Mark Zuckerberg Claims Techno-Telepathy is the Future of Social Media
Facebook chief executive Mark Zuckerberg isn't content with people sharing their every move, photo and relationship status update - now he's after your thoughts as well.
During a Facebook Live Q&A , the social media boss said he envisions a kind of 'techno-telepathy' where people can capture and share thoughts straight from their heads.
Describing the evolution of sharing on the internet from text, to photos to video, to live steaming, Zuckerberg thinks that the next step is virtual reality, followed by telepathy.
"What you're thinking or feeling, in its kind of ideal and perfect form in your head and be able to share that with the world," is what Zuckerberg wants to see next, he said, responding to questions from The Washington Post .
"There’s some pretty crazy brain research that is going on that suggests that we might be able to do this at some point" he said at the Q&A hosted at Facebook's HQ in Menlo, California.
Zuckerberg has previously described telepathy as the "future of communication".
Before legendary comedian Jerry Seinfeld turned up to quiz Zuck later in the Q&A, the Facebook chief talked about research at Berkeley University where scientists could predict what people were thinking based on MRI scans of their brains carrying out different activities.

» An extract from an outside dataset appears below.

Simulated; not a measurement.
{"formula": "Na5MoO4N", "space_group": "Cmcm", "property": "Seebeck coefficient against doping and temperature", "of": {"carriers": "holes"}, "method": {"name": "Boltzmann equation at a constant relaxation time, on HSE06's bands with spin–orbit coupling, as our own script fitted them to its levels and r²SCAN's", "program": "The DFT code and BoltzTraP2 26.3.1", "known_error": "In our only tests with gaps over 1 eV in r²SCAN, on three oxides and TiCoSb, whose gaps reach 2.2 eV, it fell short of all 14 measured coefficients, typically by a third."}, "notes": ["BoltzTraP2 interpolated the bands from 69 k-points that symmetry leaves distinct, and misses further points near the edges by about 3 meV.", "Each mass is that of one parabolic band with as many holes and the same conductivity or Seebeck coefficient.", "The values without an axis are for grains of all orientations side by side.", "While one sign of carrier conducts, the coefficient depends on how the relaxation time changes with energy, and not on its length. The second set of values has scattering in proportion to the density of states, which in doped crystals missed measurements by more, nearly always falling short, and sometimes had the wrong sign.", "Doping only moves the Fermi level in the static crystal's bands, which is crude at 10²¹ per cm³. Phonon drag and polarons are left out, and whether the crystal can be so doped or so heated isn't calculated.", "The remaining notes are on the crystal's structure and ground state.", "The gap in r²SCAN is typically 20 to 30% too narrow, by our tests."], "caution": "Some of these results are doubtful; see the notes after them.", "structure": {"cell": {"a": 9.766, "b": 5.772, "c": 10.647}, "sites": [["Na", "4a", 0, 0, 0], ["Na", "8e", 0.3095, 0, 0], ["Na", "8g", 0.1883, 0.142, 0.25], ["Mo", "4c", 0, 0.7082, 0.25], ["O", "16h", 0.1376, 0.1958, 0.6274], ["N", "4c", 0, 0.4069, 0.25]], "relaxed_in": "r²SCAN", "starting_structure": "a calculated one from the Materials Project"}, "values": {"net_doping_per_cm3": [1e+18, 1e+19, 1e+20, 1e+21], "seebeck_coefficient_microvolt_per_K": {"300 K": [802, 603, 406, 213], "600 K": [893, 695, 497, 301], "900 K": [930, 732, 534, 336]}, "seebeck_coefficient_with_scattering_by_density_of_states_microvolt_per_K": {"300 K": [748, 549, 352, 164], "600 K": [884, 686, 488, 298], "900 K": [959, 761, 563, 368]}, "seebeck_coefficient_by_axis_microvolt_per_K": {"a": {"300 K": [843, 645, 447, 256], "600 K": [912, 713, 515, 317], "900 K": [936, 738, 539, 340]}, "b": {"300 K": [805, 607, 410, 225], "600 K": [937, 739, 541, 347], "900 K": [968, 770, 571, 373]}, "c": {"300 K": [780, 582, 383, 186], "600 K": [850, 651, 453, 256], "900 K": [887, 689, 491, 293]}}, "conductivity_over_relaxation_time_1e18_per_ohm_m_s": {"300 K": [0.0021, 0.021, 0.21, 1.9], "600 K": [0.0013, 0.013, 0.13, 1.3], "900 K": [0.0011, 0.011, 0.11, 1.1]}, "conductivity_over_relaxation_time_by_axis_1e18_per_ohm_m_s": {"a": {"300 K": [0.0016, 0.016, 0.16, 1.5], "600 K": [0.0013, 0.013, 0.13, 1.3], "900 K": [0.0012, 0.012, 0.12, 1.2]}, "b": {"300 K": [0.0013, 0.013, 0.13, 1.1], "600 K": [0.001, 0.01, 0.1, 1.0], "900 K": [0.0011, 0.011, 0.11, 1.1]}, "c": {"300 K": [0.0033, 0.033, 0.33, 2.9], "600 K": [0.0016, 0.016, 0.16, 1.5], "900 K": [0.0011, 0.011, 0.11, 1.1]}}, "fermi_level_below_the_valence_band_top_eV": {"300 K": [-0.19, -0.13, -0.07, -0.01], "600 K": [-0.44, -0.32, -0.2, -0.08], "900 K": [-0.7, -0.52, -0.34, -0.16]}, "conductivity_mass_in_electron_masses": {"300 K": [13, 13, 14, 15], "600 K": [21, 21, 21, 22], "900 K": [25, 25, 25, 25]}, "seebeck_mass_in_electron_masses": {"300 K": [11, 11, 11, 11], "600 K": [11, 11, 11, 11], "900 K": [9.8, 9.8, 9.8, 9.7]}, "highest_power_factor_over_relaxation_time_1e10_W_per_m_K2_s": {"300 K": 8.4, "600 K": 12, "900 K": 13}, "doping_at_that_power_factor_per_cm3": {"300 K": 1e+21, "600 K": 1e+21, "900 K": 1e+21}, "seebeck_coefficient_at_that_power_factor_microvolt_per_K": {"300 K": 213, "600 K": 301, "900 K": 336}, "gap_of_these_bands_eV": 4.09}, "ground_state": {"method": "r²SCAN", "program": "dft", "energy_above_hull_meV_per_atom": 0, "magnetic_order": "none"}, "notes_on_the_results": {"notes": ["The holes are so heavy that they may hop rather than move in bands, which the calculation assumes.", "The bands are r²SCAN's, corrected by a fit to HSE06's own levels at 50 k-points. Near the edges the fit misses a point that is left out of it by about 12 meV, on average.", "The bands have a gap of 4.09 eV, against a gap of 2.96 eV in r²SCAN with spin–orbit coupling.", "Within 0.3 eV of their top, the valence bands have maxima at a point near k = (0.01, 0.54, 0) (2 valleys), at Γ (one valley), at the zone-boundary point k = (0.5, 0.5, 0.5) (one valley, 0.05 eV lower), at a point near k = (0, 0.47, 0.31) (2 valleys, 0.10 eV lower) and further off at other points. Here k is in the reciprocal axes of the conventional cell. Near the valence band's top the fit misses one of HSE06's own levels by 26 meV, so a valley there may be only the fit's, and the holes' masses and coefficients may be well off. Valleys with a barrier of under 15 meV between them count as one.", "The highest power factor is sought among the dopings of 10¹⁷ to 10²¹ per cm³ that give the coefficient the carriers' own sign, and leave the Fermi level within 0.5 eV of the gap. At 300, 600 and 900 K it is still rising at one of those limits."]}, "run_times": {"this_property": ["r²SCAN+SOC single point with band energies, 4 runs (22 atoms, 32 k-points): from 14 s (bands at 8 k-points) to 32 s (bands at 77 k-points) on 16 vCPUs (AMD EPYC), summing to 85 s.", "Gaussian-process model of a hybrid's correction to the bands, 4 runs: 1 to 2 s each on 4 vCPUs (Intel Xeon), summing to 7 s.", "HSE06+SOC single point with band energies, 6 runs (22 atoms, 18 k-points, light settings): from 45 s to 66 s (both of those: bands at 6 k-points) on 32 vCPUs, summing to 5.5 min.", "BoltzTraP2, band interpolation and Boltzmann transport (22 atoms, 18 bands, 69 irreducible k-points): 5 s on 4 vCPUs (Intel Xeon).", "BoltzTraP2, band interpolation and search for valleys (22 atoms, 18 bands, 69 irreducible k-points): 2 s on 4 vCPUs (Intel Xeon).", "Together these used 3.3 vCPU-hours."]}}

Zuck also described an experiment he'd read about where a mouse was made to go through a maze, then the imprint of the "maze map" was harnessed from its memory and zapped into the brain of another mouse.
"That’s really far-off. No one's doing that on humans," he added, reassuringly.
The Facebook chief admitted that there were ethical questions to be answered before the technology could be workable, though he admitted it's not something that the social network is working on... yet.
"Having the ability, the raw ability over time, to be able to share a pure thought or feeling - in the way that you want, and give you control over that - 50 years from now, that might not be a crazy thing to think about," he concluded.